▶ [What you should do]: Two lines mark the range in the entries below: the one holding "affinity 4.28 eV" and the one holding "mass 0.28 m_e". Set down those two and all lines between them, exactly.

────

First-principles data

## Fe$_{2}$GaO$_{4}$ in Imma, under biaxial strain of -0.5% in the (100) plane
PBEsol results
net magnetic moment μ: 0.08 Bohr magnetons per atom
lab value: unstrained Fe2GaO4 (spinel, Fd-3m): saturation moment per atom = 0.679 μB (quenched)

## LiAgSbNbO$_{6}$ in R3
PBE results
mean atomic volume: 11.7 Å³ per atom

## ordered ZnSe$_{0.5}$Te$_{0.5}$ in R3m, under biaxial strain of -2.4% in the (0001) plane
PET-MAD-S 1.6 (machine-learned potential) results
E$_{strained}$ − E$_{unstrained}$: 10.37 meV atom⁻¹
mean in-plane normal stress in the tension-positive convention: -2.829 GPa

## HfTi$_{2}$SiO$_{8}$ in Pmm2, constrained to the HfTi$_{2}$GeO$_{8}$ lattice
PBEsol results
mean nearest-neighbour (NN) spacing: 1.902 angstrom
average nearest-neighbor distance at the 6-coordinate Si site: 1.861 angstrom

## Mg3CdS4 in P-43m
LDA results
electron effective mass: 0.22 m_e

## ZrN in P$\bar{6}$m2
PET-OMAD-S (machine-learned potential) results
bulk modulus B: 223 GPa
lab value: ZrN (Fm-3m): bulk modulus = 248 GPa

## KLaTi$_{2}$O$_{6}$ in P4/mmm
PET-OMat-S+D3(BJ) (machine-learned potential) results
mean atomic volume: 12.0 Å³ per atom

## TaCoSi$_{2}$ in Pmmm
PET-OMat-S (machine-learned potential) results
enthalpy of formation: -0.22 eV/atom

## NiCu in P$\bar{6}$m2
PBE results
mean atomic volume: 11.4 Å³ per atom

## delta′-NbN, +2.4% uniaxial deformation along [0001]
PBE results
mean atomic volume: 11.0 Å³ per atom
lab value: unstrained NbN (P63/mmc): volume = 10.55 Å³/atom (diffraction)

## CaAl$_{2}$HfO$_{6}$ in R32
MACE-MPA-0 (machine-learned potential) results
mean atomic volume: 10.1 Å³ per atom

## ordered AlAs$_{0.25}$Sb$_{0.75}$ in P$\bar{4}$m2
PET-MAD-S 1.6 (machine-learned potential) results
mean atomic volume: 27.8 Å³ per atom

## Hf$_{2}$TaC$_{3}$ in P$\bar{3}$m1
MS2 results
electronic DOS in a window of about ±0.2 eV centered on the Fermi energy: 0.220 states/eV per atom

## Ba2HgZnO4 in P2, +3% biaxial strain in the (100) plane
PBE results
mean atomic volume: 19.6 Å³ per atom

## Rb$_{2}$PtS$_{2}$ in Immm, -3.6% uniaxial deformation along [100]
PBE results
remark: without LO-TO splitting
maximum zone-center phonon frequency (no LO-TO splitting): 337 cm⁻¹

## LaMn2Si2 in I4/mmm, +1.5% uniaxial strain along [110]
PBE results
net magnetic moment μ: 0.72 Bohr magnetons per atom
lab value: unstrained LaMn2Si2 (ThCr2Si2 type, I4/mmm): saturation moment per atom = 0.616 μB (powder, 4.2 K, at 20 kOe, Faraday method)

## CdI2-type MgI2 in P-3m1
PBE+D3(BJ) results
cell parameter a: 4.123 angstrom
lattice parameter c: 6.830 angstrom
density ρ: 4.593 g/cm3
mean nearest-neighbour (NN) spacing: 2.912 angstrom
lab value: a = 4.14, c = 6.9 Å (CdI2 type), density = 4.43 g/cm³ (hexagonal)

## ordered Ge$_{0.125}$Si$_{0.875}$ in P$\bar{4}$3m, under biaxial strain of -1.2% in the (001) plane
GFN1-xTB (tight binding) results
lowest zone-center optical phonon frequency (negative if imaginary): 95.19 cm⁻¹

## Li$_{6}$CSe in P$\bar{6}$m2
PBEsol results
cell parameter a: 4.075 angstrom
density ρ: 2.074 g/cm3
mean nearest-neighbour (NN) spacing: 2.193 angstrom

## ZnGeCl$_{6}$, two-dimensional (2D) nanosheet
PBEsol results
IP: 7.64 eV

## Ca$_{2}$CuO$_{2}$Cl$_{2}$ in I4/mmm
LDA results
electronic DOS in a window of about ±0.2 eV centered on the Fermi energy: 0.127 states/eV per atom

## ordered TaS$_{0.75}$Se$_{1.25}$ in Pm, under biaxial strain of +1% in the (001) plane
PBE+D3(BJ) results
cell parameter a: 5.910 angstrom
lattice constant b: 3.410 angstrom
lattice parameter c: 12.48 angstrom
density ρ: 8.021 g/cm3
mean nearest-neighbour (NN) spacing: 2.523 angstrom
shortest S–neighbor distance in the first coordination shell: 2.458 angstrom

## Ba$_{2}$OCl$_{2}$ in Cmmm
MACE-MPA-0+D3(BJ) (machine-learned potential) results
mean atomic volume: 28.5 Å³ per atom

## ordered AlP$_{0.875}$As$_{0.125}$ in R3m, under biaxial strain of -0.75% in the (0001) plane
PBE results
hole eff. mass (directional harmonic avg.): 0.400 m_e
E$_{strained}$ − E$_{unstrained}$: 1.403 meV atom⁻¹
mean in-plane normal stress in the tension-positive convention: -1.381 GPa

Computed values

* GaInSeTe, 2D slab: GGA-PBE computed band gap 0.53 eV
* rutile vanadium(IV) oxide (100), t<sub>film</sub> = 4.5 Å: GGA-PBEsol work function 5.39 eV; vs measured: VO2 (P21/c): work function 4.81 eV
* AgBi<sub>2</sub>CuLi<sub>4</sub> in R3m, Sn-for-Bi substitution (next to 3 Ag, 1 Cu and 10 Li), x_Sn = 25%: SCAN density of states within about 0.4 eV of the Fermi level 0.120 states/eV per atom
* C<sub>2</sub>NbSiTa<sub>2</sub> (110) in I4mm, t<sub>film</sub> = 6.6 Å: r2SCAN+rVV10 (remark: doubtful: it includes the strain energy of another functional's geometry) surface energy 2.03 J/m2
* CFO<sub>3</sub>RbSr (11-20) in P-6m2, t<sub>film</sub> = 13.2 Å: r²SCAN ionization energy 5.55 eV
* HfNTi (010) in Cmmm, t<sub>film</sub> = 3.7 Å: PET-MAD-S 1.6 (machine-learned potential) surface energy 2.67 J/m2
* MgO (magnesium monoxide) in Fm-3m, (110) facet, t<sub>film</sub> = 9.0 Å: PBE+D3(BJ) (remark: doubtful: it includes the strain energy of another functional's geometry) surface energy 2.63 J/m2; vs measured: MgO (Fm-3m): mean surface energy 1 J/m² (298 K)
* CoGePtSi (010) in Pmc2<sub>1</sub>, t<sub>film</sub> = 18.1 Å: LDA work function 4.97 eV
* MoN (molybdenum mononitride) in P6<sub>3</sub>/mmc, Mn-for-Mo substitution (site 1 of 2), biaxial ε<sub>∥</sub> = -0.8% on (0001), doping level 1/16: r²SCAN (remark: doubtful) substitution energy 0.21 eV
* AlAsGa<sub>2</sub>N<sub>2</sub> in P3m1: PET-OMat-S (machine-learned potential) bulk modulus 109 GPa
* LaAl4 in I4/mmm, (100) surface, 4.3 Å film: WC (remark: doubtful) density of states within about 0.2 eV of the Fermi level 0.684 states/eV per atom
* C<sub>7</sub>Ta<sub>5</sub>Zr<sub>2</sub> in P-1, W-for-Ta substitution (site 1 of 3), site fraction 1/10: r²SCAN substitution energy 1.91 eV
* Nb<sub>3</sub>Te<sub>4</sub> (0001) in P6<sub>3</sub>/m, t<sub>film</sub> = 3.6 Å: GGA-PBE density of states within about 0.2 eV of the Fermi level 0.756 states/eV per atom
* fluorite-type lutetium dihydride in Fm-3m: GGA-PBEsol lattice constant a 4.956 Å, density 9.655 g/cm³, mean distance to the nearest neighbour 2.146 Å, shortest distance between two atoms 2.146 Å; vs measured: a = 5.033 Å (cubic fluorite-type, powder), density 9.22 g/cm³ (fluorite)
* Al<sub>9</sub>Ir<sub>2</sub> (001) in P2<sub>1</sub>/c, t<sub>film</sub> = 8.7 Å: GGA-PBE work function 4.35 eV
* As<sub>2</sub>Cd<sub>2</sub>Eu (0001) in P-3m1, t<sub>film</sub> = 21.8 Å: GGA-PBE mean distance to the nearest neighbour 2.806 Å, distance between the film's outermost nuclei 19.38 Å, shortest distance between two atoms 2.668 Å
* Al<sub>2</sub>Ti in Cmmm: GGA-PBEsol energy of formation -0.44 eV/atom
* SnGe4STe4 in Cm: HSE06@PBE computed widest gap near the Fermi level 0.880 eV, computed gap between filled and empty levels 0.880 eV
* LiInO2 in R-3m, (11-20) surface, 9.5 Å film: LDA electron affinity 4.28 eV
* Al<sub>2</sub>As<sub>2</sub>In<sub>3</sub>Sb<sub>3</sub> (100) in Imm2, t<sub>film</sub> = 8.9 Å: LDA electron affinity 4.16 eV
* AlAsGaN in P3m1, neutral antisite As on the Ga sublattice (4-fold site), 32-atom supercell, referenced to the pure elements: GGA-PBEsol (remark: doubtful: it includes the strain energy of another functional's geometry) defect formation energy 1.17 eV
* CN<sub>2</sub>Nb<sub>2</sub>Ta in P3m1: GGA-PBE energy of formation -0.89 eV/atom
* GeSi<sub>3</sub> in Cc: GGA-PBE (remark: doubtful) density of states within about 0.2 eV of the Fermi level 0.107 states/eV per atom
* GaInS<sub>2</sub>, neutral S vacancy (next to 3 In) in a sheet, calculated in a cell of 36 atoms: r²SCAN height between the outermost atoms 5.051 Å, mean outward shift of the defect site's first shell of neighbours -0.246 Å, largest shift of a host atom 0.288 Å
* wurtzite zinc monoselenide: LDA (remark: doubtful: it includes the strain energy of another functional's geometry) energy of formation -0.55 eV/atom; vs measured: ZnSe (F-43m): formation enthalpy -163 kJ/mol (298 K)
* B11 AgTi in P4/nmm: EAM (force field) volume 17.7 Å³/atom; vs measured: AgTi (P4/mmm): volume 17.17 Å³/atom (diffraction)
* HfO<sub>2</sub> (hafnium(IV) oxide) in P-3m1, As-for-O substitution, site fraction 1/18: LDA (remark: doubtful: it includes the strain energy of another functional's geometry) substitution energy 7.13 eV
* AlCuTi<sub>2</sub> in Cmmm, Zr-for-Ti substitution, x_Zr = 25%: rSCAN density of states within about 0.4 eV of the Fermi level 0.865 states/eV per atom
* ZnCuF4 in I4/mcm: GGA-PBE (remark: doubtful) mean electron mass 3.02 m_e
* AlN in Fm-3m, (001) surface, 10.1 Å film: r²SCAN (remark: doubtful: it includes the strain energy of another functional's geometry) surface energy 1.60 J/m2
* GeI<sub>8</sub>Sn<sub>3</sub> in R-3m: LDA mean electron mass 0.28 m_e
* Ga<sub>4</sub>InN<sub>5</sub> in I-4, neutral N vacancy (next to 3 Ga and 1 In), 30-atom supercell, referenced to the pure elements: GGA-PBEsol defect formation energy 3.10 eV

────

▶ [Task output]:
* LiInO2 in R-3m, (11-20) surface, 9.5 Å film: LDA electron affinity 4.28 eV
* Al<sub>2</sub>As<sub>2</sub>In<sub>3</sub>Sb<sub>3</sub> (100) in Imm2, t<sub>film</sub> = 8.9 Å: LDA electron affinity 4.16 eV
* AlAsGaN in P3m1, neutral antisite As on the Ga sublattice (4-fold site), 32-atom supercell, referenced to the pure elements: GGA-PBEsol (remark: doubtful: it includes the strain energy of another functional's geometry) defect formation energy 1.17 eV
* CN<sub>2</sub>Nb<sub>2</sub>Ta in P3m1: GGA-PBE energy of formation -0.89 eV/atom
* GeSi<sub>3</sub> in Cc: GGA-PBE (remark: doubtful) density of states within about 0.2 eV of the Fermi level 0.107 states/eV per atom
* GaInS<sub>2</sub>, neutral S vacancy (next to 3 In) in a sheet, calculated in a cell of 36 atoms: r²SCAN height between the outermost atoms 5.051 Å, mean outward shift of the defect site's first shell of neighbours -0.246 Å, largest shift of a host atom 0.288 Å
* wurtzite zinc monoselenide: LDA (remark: doubtful: it includes the strain energy of another functional's geometry) energy of formation -0.55 eV/atom; vs measured: ZnSe (F-43m): formation enthalpy -163 kJ/mol (298 K)
* B11 AgTi in P4/nmm: EAM (force field) volume 17.7 Å³/atom; vs measured: AgTi (P4/mmm): volume 17.17 Å³/atom (diffraction)
* HfO<sub>2</sub> (hafnium(IV) oxide) in P-3m1, As-for-O substitution, site fraction 1/18: LDA (remark: doubtful: it includes the strain energy of another functional's geometry) substitution energy 7.13 eV
* AlCuTi<sub>2</sub> in Cmmm, Zr-for-Ti substitution, x_Zr = 25%: rSCAN density of states within about 0.4 eV of the Fermi level 0.865 states/eV per atom
* ZnCuF4 in I4/mcm: GGA-PBE (remark: doubtful) mean electron mass 3.02 m_e
* AlN in Fm-3m, (001) surface, 10.1 Å film: r²SCAN (remark: doubtful: it includes the strain energy of another functional's geometry) surface energy 1.60 J/m2
* GeI<sub>8</sub>Sn<sub>3</sub> in R-3m: LDA mean electron mass 0.28 m_e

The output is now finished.